The Ceeb's Neil McDonald blames Ezra Levant, lefty-baiter extraordinaire:
...That kind of left-wing baiting is more or less what he was doing when I first met him in 1993. Then, he was a law student at the University of Alberta and he had just pranked everyone by tacking up notices claiming the school was discriminating against Jews.

When outraged students showed up at a protest he organized, they were treated to an attack on the university's quota system, which reserved spots at the law school specifically for native students. Levant, a Jew, would not qualify for one of these reserved seats.

Predictably, native students claimed this was hate speech and, just as predictably, the dean of student affairs wrote Levant threatening to expel him.

When I interviewed him for the CBC, he was happily relishing the uproar.

Fast forward 17 years to this week and Levant had provoked another university official, this time University of Ottawa provost Francois Houle, into writing another letter...
Yes, had there been no Levant to "provoke" Provost Houle into warning Coulter that her unfettered expression could lead to criminal charges, none of this would have happened.

Meanwhile, a letter-writer to steynonline blames Neil's employer, the Ceeb:
I was at the Coulter/University of Ottawa fiasco, and I have to tell you, the media lied. There was a civil lineup of about 800 people wanting to get into Ms Coulter's engagement, and there was a group near the door of about 50 or so (obnoxious) protesters.


Campus security— or lack thereof— didn't know how to deal with the situation. Apparently, one of the protesters pulled a fire alarm, but the fire department came and all was clear. Then some of the protesters rushed the door, and a few minutes later the event was cancelled.
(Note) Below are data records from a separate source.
Task: estimate the r²SCAN+rVV10 result for monoclinic Ca<sub>8</sub>LiMn<sub>15</sub>Sb<sub>16</sub> [Cm, no. 8].
Answer: heat of formation -0.64 eV/atom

First-principles data

Formula & Symmetry & Functional & Net magnetic moment [μB/atom] \\
\hline
Fe4Ni15Pt & P4/mmm & r2SCAN & 1.18 \\
MnFe2 & I4/mmm & r2SCAN & 0.00 \\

Computed values

## ZnTiMoO6 (R3, #146)
r2SCANh results
ε(0): 23.6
Computed values

1. Co1 Fe2 Pt1 (Pmmm, No. 47): SCAN magnetic moment 2.00 μB/atom
2. Ni3 Sb1 (Fm-3m, No. 225), constrained to the Ni<sub>3</sub>Al lattice: PBE magnetic moment 0.00 μB/atom
3. Co2 Ni1 Pt1 (P3m1, No. 156): PBE magnetic moment 1.11 μB/atom
4. Ba1 Ni1 O3 Sr1 (Imm2, No. 44): PBE magnetic moment 0.02 μB/atom
5. Nb1 O4 V1 (I4<sub>1</sub>md, No. 109), -4.5% [001] uniaxial strain: PBE magnetic moment 0.30 μB/atom
6. Cd2MnO4 (Fmmm), at 7.5 GPa: HSE06 magnetic moment 0.00 μB/atom
7. Ag2 Cu5 Mn3 (P4/mmm, No. 123), (001) in-plane biaxial strain of +0.8%: PBEsol magnetic moment 1.10 μB/atom
8. Ni: PBEsol magnetic moment 0.58 μB/atom [measured: saturation moment per atom = 0.6 μB (bulk value)]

First-principles data

With r2SCAN, we obtain for CsRbThGeS<sub>4</sub> (P2/m, No. 10) a computed minimum direct band gap of 2.347 eV.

CBC, of course, whipped up the protesters and— voila!— the cameras were turned on. CBC also said that there were thousands of protesters (huge lie), and The Citizen stated that there were hundreds of protesters (big lie). Again, in reality, it was about 50 or 60 protesters. Lastly, the line of civil people dispersed calmly, but disappointed… then nine police cars came to the late and pointless rescue.

CBC loves this kind of stuff— especially the ones who like to cut and splice.

1 comment:

Jim R said...

From what I have seen of the pics and movie clips, 1000 people and maybe 4 security sheeples, let about a half-dozen noisey children instigate another maybe two dozens to get noise with chants, and stop 1000 or more people, many of them paid patrons, from enjoying a nite out.

The disgrace here is there was nothing done to eject these very few instigators, and the totally hapless 'security' guards just stood by and let a very few brats ruin a whole big university event.

How is this going to help security control future events when other brats can see here on the net just how easy it was to get control of large public events, and adults. Pathetic and dangerous in the longer term, and not just for freedom of speech and assembly, but plain old civil gatherings of anykind.